By Karen Biggs

Saving the last residential rehab for families in England

26th November 2024

Back from the brink

We were recently forced to announce that despite significant investment in drug treatment in recent years none of this funding had reached residential treatment services. Combined with short-term and sporadic funding processes this left the National Specialist Family Service based in Sheffield, the last residential family treatment service in England, on the brink of imminent closure. 

We are delighted, to say the least, to announce that the future of the service has now been secured. Closure plans have been cancelled and we are looking forward to a future we had thought was disappearing from sight. 

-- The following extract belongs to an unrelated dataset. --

Calculated properties

With PBEsol+DMFT, we obtain for TaRhCoZn [F-43m, No. 216] a largest lasting moment of a d shell in the paramagnet of 0.441 μB, a largest instantaneous moment of a d shell of 1.457 μB and a mass enhancement of the quasiparticles of 1.501.

Calculations on MgTaNi2 [P4/mmm, No. 123] with PBEsol+DMFT yield a largest lasting moment of a d shell in the paramagnet of 0.067 μB, a largest instantaneous moment of a d shell of 1.014 μB and a mass enhancement of the quasiparticles of 1.161.

With PBEsol+DMFT, we obtain for MnFe4Co4Ni [P4mm, No. 99] (uniaxial strain ε = -1.5% along [110]) a largest lasting moment of a d shell in the paramagnet of 1.684 μB, a largest instantaneous moment of a d shell of 2.328 μB and a mass enhancement of the quasiparticles of 2.646.

With PBEsol+DMFT, we obtain for CrPt2Ga [P4/mmm] a largest lasting moment of a d shell in the paramagnet of 4.002 μB and a largest instantaneous moment of a d shell of 4.140 μB.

The support of frontline drug treatment staff across the country has been invaluable, and with the convening support of OHID and the efforts of substance use commissioners across England, CGL and amazing specialist support organisations Women’s Reform and Mother2Mother, we are back from the brink!

The key challenge we faced was the spot purchasing of placements (pay-by-night per resident funding). Spot purchasing means that each family had to argue their case for an individual funding package across budgets that span adult and children, rehab and social services. It is too complicated for families in need of urgent support and already overburdened social workers and drug treatment staff. Due to such an amazing response from so many we have been able to move the service to a block funding model that will improve access for families and enable us to plan for the future. 

The National Specialist Family Service provides a unique opportunity to offer parents the core benefit of treatment alongside specialist parenting and childcare support. Research suggests that substance use treatment alone is not a protective factor for families striving to stay together. There is a growing body of research to demonstrate the effectiveness of whole-family interventions for families where parents experience substance use problems. 

There is so much more work to be done and with the future of the service secured, we will now move back to supporting families to stay together, evidencing what works, fighting stigma and pushing for appropriate support for parents and pregnant women.